More of the same for Red Bull’s sister team so far, in more ways than one. They’re still languishing in the midfield with no signs of improvement from a team perspective, but they still continue to pump out great driving talents. Algersuari, Ricciardo, Kvyat, and – considering how he he fared against Daniel – JEV, are all highly talented young drivers. Speaking of JEV, it is quite a shame that he might be facing the axe at the end of this season. It’s almost company policy that STR mix up their driver lineup every couple of seasons, and JEV might just get caught up in that process, especially with the likes of Da Costa and Frijns waiting in the wings. I think Kvyat has done a good job so far, so no reason for STR to let him go just yet, but the seat in the other side of garage remains up for grabs in my opinion.
An abysmal year so far for Lotus; they’ve suffered the most from the new engine changes when you look at their 2013 performance. Romain Grosjean isn’t exactly the hottest property on the market right now, which goes to show that a slow/unreliable car can put an end to any driver’s F1 prospects. I don’t see him moving anywhere else. As for the crowd favourite, I think this year’s the last for Pastor. Lotus certainly wouldn’t tolerate his racing antics and the tall repair bill that comes with it, and I don’t see another team that would. I see him replaced by either Sergio Perez or Jules Bianchi.
A better year it seems for Marussia, largely thanks to an eventful Monaco Grand Prix. Jules Bianchi is showing great promise as he as done in his early F1 days, and I could see him moving on to either Force India or Lotus. Max Chilton hasn’t really left an impression since his arrival, and even his race-finishing record has been shattered in Canada. However, I do see his private funding keeping him with the team for another year. As for his teammate, we could be seeing a new F1 entrant, ready to snatch at the Brit’s heels.

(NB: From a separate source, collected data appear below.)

First-principles data

At the RPBE on rescaled r2SCAN geometries level, F interstitial migration in orthorhombic nickel monosilicide (Pnma, No. 62) (via a kick-out step in which F replaces a lattice Si atom) (remark: not checked against measurements) shows a 3D migration energy barrier E$_{m}$ without zero-point correction of 0.72 eV and an energy barrier to diffusion in 3D with zero-point vibrational energy from r2SCAN of 0.68 eV.
According to r2SCAN meta-GGA, interstitial Al in amorphous Pd$_{80}$Si$_{20}$ (initially placed in the largest voids and relaxed, averaged over sites) (remark: a learned potential made the glass) has a Bader charge of Al at rest of 2.02 e, a Bader volume of Al at its equilibrium site of 5.5 Å^3, a local moment on the Al atom at its resting site of 0.0 μ_B and a separation of the aluminum atom from its closest neighbor in the relaxed state of 2.41 angstrom.
According to r2SCAN meta-GGA, O on C's site next to a vacancy of Si in 4H-SiC (P63mc) (on the hexagonal site of C and the quasi-cubic site of Si, net spin 1 μB at charge +1 and 2 μB at charge 0) (remark: may be a broken-symmetry spin state; such barriers missed their lab check, and real ones can be far lower) has a hole capture barrier E$_{b}$ (classical, CCD, initial charge state q = 0) of 0.15 eV and a Marcus barrier for hole capture in charge state 0 of 0.15 eV.
At the RPA+rSE@PBEsol//r2SCAN+rVV10 level, AlCl3 adsorbed on α-cristobalite SiO2(101) with 4.9 NH2 per nm² (coverage 0.61 per nm², intact) (remark: not checked against measurements; counts from the monomer, though the vapour can be largely dimers; the surface is metastable, as it has a lower form) shows an adsorbate binding energy E$_{b}$ (more negative = stronger binding) of -2.24 eV.
At the r2SCAN meta-GGA level, an O atom (bonded to 2 Ga and 1 Zn; 3.19 Å from the defect) at an O vacancy holding one H (charge -1; as H on metal; the missing O was bonded to 2 Ga and 1 Zn; nearest metals Ga at 1.2 Å, Ga at 1.8 Å, Zn at 2.5 Å, Ga at 3.3 Å and Ga at 3.3 Å) in amorphous GaZnO_x (Ga/Zn = 5/1) (remark: such values missed their lab check; a learned potential made the glass; metals trap two of the electrons, and in HSE06 such forms are almost never as stable as charge +1) shows a C_Q(¹⁷O) of 5.55 MHz and a η (EFG) of 0.36.
According to PBEsol ΔSCF on r2SCAN geometries, Cd$_\text{Si}$ in c-silicon (charge -2, atom: Si with 3 Si at 2.32 Å and 1 Cd at 2.48 Å, 2.5 Å from the defect) (remark: such values missed their lab check; one k-point can split like atoms by about 0.3 eV; the frozen core may make Si's shifts 10 to 20% too large) has a Si 2p binding energy shift with respect to the pristine bulk of -1.24 eV.
At the scalar-relativistic Hartree-Fock level, the Li + Ir system (two neutral atoms in free space) (state: lowest found, energy reference: free atoms) (remark: not checked against measurements) shows an E$_{int}$ at R = 0.125 Å of 9564.2 eV, an E$_{int}$ at R = 0.15 Å of 6796.2 eV, an E$_{int}$ at R = 0.2 Å of 3748.1 eV, an E$_{int}$ at R = 0.25 Å of 2283.3 eV, an E$_{int}$ at R = 0.3 Å of 1497.0 eV and an E$_{int}$ at R = 0.35 Å of 1025.3 eV.
According to PBE0-D3(BJ) on r2SCAN+rVV10 geometries, one Kr atom in amorphous phase of Si$_{3}$N$_{4}$ (bottleneck site of one supercell, within a ring formed by 5 Si and 5 N atoms, centred 1.85 Å from the closest atom of the undistorted network, shortest contact Kr···Si = 2.23 Å) (remark: not checked against measurements; a learned potential made the glass; bonds of the glass change; a lower path may be missing) has a permeation barrier (highest point on the lowest-barrier path through the glass, relative to the free gas) of 10.1 eV and a diffusion barrier (highest point on the lowest-barrier path through the glass, relative to the lowest-energy site) of 6.87 eV.
According to r2SCAN meta-GGA, wurtzite-type AlN with zinc substituted on 8.33% and titanium on 8.33% of the cation sites (zero external stress, single Al$_{40}$Zn$_{4}$Ti$_{4}$N$_{48}$ SQS cell, concerted ferroelectric switching via layered hexagonal geometry) (remark: not checked against measurements) has a polarization switching barrier of 187.5 meV per formula unit, a total energy change on polarization reversal with the dopant configuration frozen of 3.8 meV per formula unit and a ferroelectric polarization P$_{s}$ along c, half of the total reversal 2P_s of 130.4 μC/cm2.
At the RPBE ΔSCF on r2SCAN+rVV10 geometries level, an S atom (bonded to H and C, and to 2 Mo of the surface) of intact adsorbed MeSH on bare Mo(110) (coverage 0.89 per nm²) (remark: not checked against measurements; at best metastable, as a reacted form is lower) shows a core-level S 2p3/2 binding-energy shift (relative to S bonded to H and C in gaseous MeSH, after adding the adsorbate-free surface's work function) of -0.91 eV.
At the PBEsol on r2SCAN geometries level, interstitial Au in amorphous Zr$_{61}$Ni$_{39}$ (initially placed in the largest voids and relaxed, averaged over sites) (remark: not checked against measurements; a learned potential made the glass) shows a solution energy referenced to bulk Au of -0.85 eV and an E$_{sol}$ at the saddle point of the easiest hop, referenced to bulk Au of 0.06 eV.
At the r2SCAN meta-GGA level, a substrate-free layer, 0.78 nm thick, parallel to the (001) plane of tetragonal molybdenum disilicide (I4/mmm, No. 139) (slab of 6 atomic layers cleaved to leave Si 1.29 Å above the underlying Mo plane on each face, upper face carrying an ordered array of 9.7 O adatoms per nm²) (remark: partly reconstructed from the ideal cut) shows a geometry-optimised interlayer separation (layers 1 and 2 from the top) of 1.759 angstrom, a geometry-optimised interlayer separation (layers 2 and 3 from the top) of 1.192 angstrom and a geometry-optimised interlayer separation (layers 3 and 4 from the top) of 1.337 angstrom.
At the HSE06 hybrid DFT level, a peroxide O-O bond arising from self-trapping of holes (net charge +2) in amorphous In-Ga-Zn-O with [In]:[Ga]:[Zn] = 1:2:1 (remark: a learned potential made the glass; not checked against measurements, and a related check on crystals missed) shows a site-to-site spread (1σ) in the +2/0 transition level for sites at the top of the valence band of 0.23 eV and a std. dev. over VBM sites of the (+2/0) CTL above the VBM of 0.17 eV.
At the rev-vdW-DF2//r2SCAN+rVV10 level, the reaction PH2(tBu) → C4H10P* + H* (by P-H scission, with the H going to the surface's O; PH2(tBu) = (tert-butyl)phosphine) on amorphous Al$_{2}$O$_{3}$ with 7.2×10¹⁴ OH/cm² (supercell area of 1.11 nm²) (remark: not checked against measurements; one patch of a glass that a learned potential made; the slab has a lower form) shows a final-state energy with products adsorbed, relative to reactants at infinite separation of 0.22 eV.
According to r2SCAN meta-GGA, rock salt Al0.67Sc0.33N with Lu on 8.33% of the cation sites (stress-free, one quasi-random Al28Sc16Lu4N48 cell) (remark: not checked against measurements) has an a-axis length of 4.288 angstrom.
According to ωB97M-V//ωB97X-D3(BJ), the gas-phase dissociative electron attachment e⁻ + Cu(hfac) → Cu⁻ + hfac (hfac: hexafluoroacetylacetonato) (remark: not checked against measurements) has a thermodynamic energy threshold E$_{thr}$ at 0 K of 2.68 eV.
At the r2SCAN-D4//ωB97X-D3(BJ) level, the gas-phase dissociative electron attachment e⁻ + InMe2(SiMe3) → InMe(SiMe3) + CH3⁻ (remark: not checked against measurements) shows a thermodynamic energy threshold E$_{thr}$ at 0 K of 2.51 eV.
At the optB88-vdW//rev-vdW-DF2 level, the reaction Ir(acac)(CO)2(g) + 10 H2O(g) → Ir(s) + 7 CO2(g) + 27/2 H2(g) (acac: acetylacetonate) (remark: this method missed its lab check, putting depositions too far uphill) shows an electronic energy of reaction of 3.79 eV, a Gibbs free energy of reaction at 200 °C and 1 bar partial pressure of each gas of -3.50 eV, a Gibbs free energy of reaction at 300 °C and 1 bar partial pressure of each gas of -4.50 eV and a Gibbs free energy of reaction at 400 °C and 1 bar partial pressure of each gas of -5.55 eV.
At the r2SCAN with half a core hole level, an O atom (of a hydroxyl; neighbours Ga at 1.91 Å (which has 5 O), In at 2.23 Å (6 O), Zn at 2.24 Å (6 O); H at 0.994 Å; 0.99 Å from the defect) at interstitial H (charge +1; as a hydroxyl; nearest metals Ga at 2.3 Å, Zn at 2.5 Å, In at 2.6 Å, In at 2.9 Å and Ga at 2.9 Å) in amorphous mixed oxide of indium, gallium and zinc in the atomic proportions 1:3:6 (broadened by 1 eV, energy scale aligned to the experimental peak of ZnO) (remark: such values missed their lab check; a learned potential made the glass) shows an O K-edge absorption onset at a cross section of 0.25 Mb of 533.82 eV, a center of gravity of the O K-edge absorption from 528 to 548 eV of 540.53 eV, a photon energy of the 1st of 3 absorption maxima at the oxygen K edge of 535.7 eV, an O K-edge XAS peak position (peak 2 of 3) of 540.4 eV and an energy of the 3rd of 3 absorption maxima at the oxygen K edge of 546.5 eV.
At the r2SCAN+rVV10 level, the reaction Si-N + HCl → Si-Cl + H-N of one molecule with one Si-N bond in amorphous SiOCN network in which 11% of the atoms are hydrogen (simulation cell Si$_{40}$O$_{40}$N$_{18}$C$_{10}$H$_{14}$) (at one 1.72 Å bond picked for a low transition state, with the attacked Si bonded to 1 O and 3 N, and the leaving N to 1 H and 2 Si at angles of 116° and 116° to the bond, in the product) (remark: the glass is a bond-switching model; the attacked bond doesn't fully break) shows a net Bader charge of the silicon atom under attack of 3.10 e, a Bader charge of the leaving nitrogen of -1.73 e, a Bader charge q of the Cl from the incoming molecule of -0.76 e and an atoms-in-molecules (AIM) net charge of the transferred hydrogen of 0.49 e.
At the HSE06 hybrid DFT level, O_i in a-In-Ga-O (In:Ga = 1:1) (at a site where it rests at charge 0 as a peroxide ion, with O bonded to Ga at 1.93 Å, and O bonded to Ga at 1.87 Å, Ga at 1.91 Å) (remark: a learned potential made the glass; not checked against measurements, and a related check on crystals missed; a single hole may be bound too weakly; one site in one model) shows a charge-state transition level (0/−) under the CBM of 0.82 eV, a charge-state transition level (−/2−) under the CBM of 1.16 eV, a charge-state transition level (0/−) referenced to the VBM of 1.82 eV and a charge-state transition level (−/2−) referenced to the VBM of 1.48 eV.
At the transition-state theory on rev-vdW-DF2//r2SCAN+rVV10 level, the reaction [C4H9S]* + HfCp2Me2 → Me* + [C4H9S]Hf(C5H5)2Me (HfCp2Me2 = bis(cyclopentadienyl)dimethylhafnium) at a full inhibitor layer of butanethiol (bound by BuSH + OH* → C4H9S* + H2O; 3.3 per nm²) on amorphous HfO$_{2}$ with 6.7×10¹⁴ OH/cm² (at a gas pressure of 10 Pa, in a 1.19 nm² simulation cell) (remark: not checked against measurements; an unconfirmed saddle; one patch of a glass that a learned potential made; the separated products may be too high; with estimated vibrations) shows a log10 of the site-normalized net reaction rate in s⁻¹ at 150 °C, with competing channels neglected of -11.7, a log10 of the site-normalized net reaction rate in s⁻¹ at 250 °C, with competing channels neglected of -10.0 and a log10 of the site-normalized net reaction rate in s⁻¹ at 350 °C, with competing channels neglected of -8.9.
At the HSE06 on r2SCAN geometries level, an O atom (bonded to 2 In and 1 Ga; 3.09 Å from the defect) at an O vacancy holding one H (charge -1; as H on metal; the missing O was bonded to 2 In and 2 Zn; nearest metals Zn at 1.8 Å, In at 2.1 Å, Zn at 2.1 Å, In at 2.4 Å and Ga at 3.3 Å) in InGaZnO$_{4}$ (amorphous, quench rate = 270 K/ps) (remark: such values missed their lab check; a learned potential made the glass; it may ionize in a larger cell; metals trap two of the electrons, and in HSE06 such forms are almost never as stable as charge +1) shows a C_Q(¹⁷O) of 5.04 MHz.
At the r2SCAN-D4/SMD//B3LYP-D4 level, aqueous Ge-H scission on germanium (GeH(GeH$_{3}$)$_{2}$-H cluster) with F⁻ as the etching species (direct mechanism with no adduct intermediate, 4 additional explicit waters, etchant concentration 1 mol/L) (remark: this method missed its lab check; ωB97M-V's barriers for Ge and SiGe are far above those from measured etch rates) shows a largest free energy barrier at 25 °C measured from the reactants or any preceding minimum of 151.3 kJ mol⁻¹ and a log₁₀(k$_{TST}$/s⁻¹) per bond (25 °C, [etchant] = 1 M) of -13.7.
At the PBE0-D3(BJ)//ωB97X-D3(BJ) level, the gas-phase dissociation GaH3(PH3) → GaH2(PH3) + H (remark: not checked against measurements) shows a dissociation energy at 0 K of 3.27 eV.
At the r2SCAN-D4//ωB97X-D3(BJ) level, the gas-phase dissociative ionization e⁻ + Ni(CO)3(CNMe) → Ni(CO)2(CNMe) + CO⁺ + 2 e⁻ (CNMe: methyl isocyanide) (remark: not checked against measurements) shows a thermodynamic energy threshold E$_{thr}$ at 0 K of 15.21 eV.
At the r2SCAN meta-GGA level, H_i in a-Ga-Zn-O (Ga:Zn = 2:1) (q = -1, hydroxyl with O–Ga = 1.89 Å and O–Zn = 2.07 Å, next O at 2.49 Å from H) (remark: a learned potential made the glass; this method's wavenumbers just missed their lab check) shows a harmonic wavenumber of the O–H stretching mode of 3711 cm^-1, an O–H bond distance of 0.968 angstrom and a net charge on H by Bader partitioning of 0.59 e.
According to scalar-relativistic LDA, an isolated pair of neutral Bi atoms (lowest electronic state found, relative to the separate atoms) (remark: not checked against measurements) has an E$_{int}$ at R = 1 Å of 460.3 eV and an E$_{int}$ at R = 1.1 Å of 293.7 eV.
According to r2SCAN+rVV10, GaN, layered hexagonal, buckling suppressed by constraint, Sc dopant on 25% of cation sites (lattice-matched in plane to wurtzite (0001), biaxially strained by 0%, one SQS supercell (Ga$_{36}$Sc$_{12}$N$_{48}$)) has a V per cation of 22.59 Å^3, a c/a axial ratio of 1.496 and an in-plane film stress, averaged over the two in-plane directions (tensile > 0) of -20.1 GPa.
According to scalar-relativistic LDA, the Co + I system (two neutral atoms in free space) (state: lowest found, energy reference: free atoms) (remark: not checked against measurements) has an E$_{int}$ at R = 1.3 Å of 36.99 eV, an E$_{int}$ at R = 1.4 Å of 22.19 eV, an E$_{int}$ at R = 1.5 Å of 12.64 eV, an E$_{int}$ at R = 1.6 Å of 6.428 eV, an E$_{int}$ at R = 1.8 Å of -0.184 eV and an E$_{int}$ at R = 2 Å of -2.868 eV.
At the GGA-PBEsol level, As$_\text{i}$ in bixbyite indium oxide (Ia-3, No. 206) (charge state +3) (remark: rough, as an atom is too loosely held to be harmonic) shows a longitudinal force constant Φ$_{L}$(As–O) for the 3 O atoms nearest to As of 11.9 eV/Å² and an As–O stretching force constant for the 4th to 6th nearest O atoms of -0.3 eV/Å².
According to r2SCAN-D4//ωB97X-D3(BJ), the gas-phase dissociative ionization e⁻ + ScCl2(OiPr) → ScCl(OiPr)⁺ + Cl + 2 e⁻ (remark: not checked against measurements) has a thermodynamic energy threshold E$_{thr}$ at 0 K of 11.40 eV.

Not exactly what Adrian Sutil imagined when he signed for Sauber, seeing them struggling in the dreaded backmarker zone. It could be the last year for the German before he heads off to a touring car series. Esteban Gutierrez’s costly mistake in Monaco will remain fresh in the team’s memory for a while, and the young Mexican hasn’t exactly redeemed himself either. Quite an uncertain situation for both drivers, and we could well see a fresh lineup for 2015.
Tony Fernandes listing the team for sale tells you everything you need to know about Caterham. How an owner can publicly announce such a thing is beyond me, especially when you consider its effect on the team’s morale. But such has been their performance this season that it has become a nonviable business for the Malaysian entrepreneur. Kamui Kobayashi had rallied a lot of fans to fund his drive for this season, but – for me – has failed to repay the faith of his supporters. Marcus Ericsson hasn’t fared any better either, but he has the ‘rookie’ excuse on his side. I see Marcus remain with the team and Kamui dropped for a new entrant.